07/28 | 15:30-15:50 UTC+2/CEST

Abstract

Displacement is often narrowly defined as the forced removal of people from one place to another, most often through violent means. It can entail the exercise of eminent domain, constitutionally authorized land grabs, or bureaucratic interventions that legitimate the confiscation of private property by corporate interests. Public-private development initiatives are another compelling example of such displacements, where investment in infrastructure and industry are deemed more worthy than the rights of small-scale private property owners. The displacement outcomes that follow expose how private accumulation and public/private investments are used to showcase the country becoming modern and improving its ranking among the world community of nations, often at the cost of rural residents. Yet, the literature on the mobilities that accompany displacement in response to development initiatives, such as large infrastructure projects, leaves a number of critical issues hidden from view.
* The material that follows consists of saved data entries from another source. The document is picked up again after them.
At the ML-HSE06 hybrid DFT level, Cs2Sn2 (P-62m) shows a predicted bandgap of 1.20 eV.
According to ML-HSE06 hybrid DFT, GaMo3S6 (P63/mcm) has a predicted bandgap of 0.04 eV.
According to ML-HSE06 hybrid DFT, CaCd7Te16 (R-3) has a predicted bandgap of 1.20 eV.
At the ML-HSE06 hybrid DFT level, Pb8Cd3MoSe12 (P1) shows a predicted bandgap of 0.71 eV.
At the ML-HSE06 hybrid DFT level, CaTi2SnO6 (Pmc21) shows a predicted bandgap of 2.53 eV.
According to ML-HSE06 hybrid DFT, La4Bi2O9 (I4/m) has a predicted bandgap of 3.45 eV.
According to ML-HSE06 hybrid DFT, LiTl2CdScTe4 (R3m) has a predicted bandgap of 1.04 eV.
According to ML-HSE06 hybrid DFT, Sr7Sc2U2Cr2O18 (R3) has a predicted bandgap of 3.32 eV.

As the impulse of this panel makes evident, displacement is a dynamically unfolding, contingent social process that invites attention to the following critical questions: can members of a community be displaced without being forced to leave their home, community, or property and livelihood? If so, what conceptual architecture will enable us to make sense of such relations of displacement? In other words, how might we rethink displacement as a concept that need not assume mobility as its central thematic, and what might such a rethinking contribute to understanding postcolonial South Asia today? Examples from Bangladesh provide the empirical context for exploring these possibilities.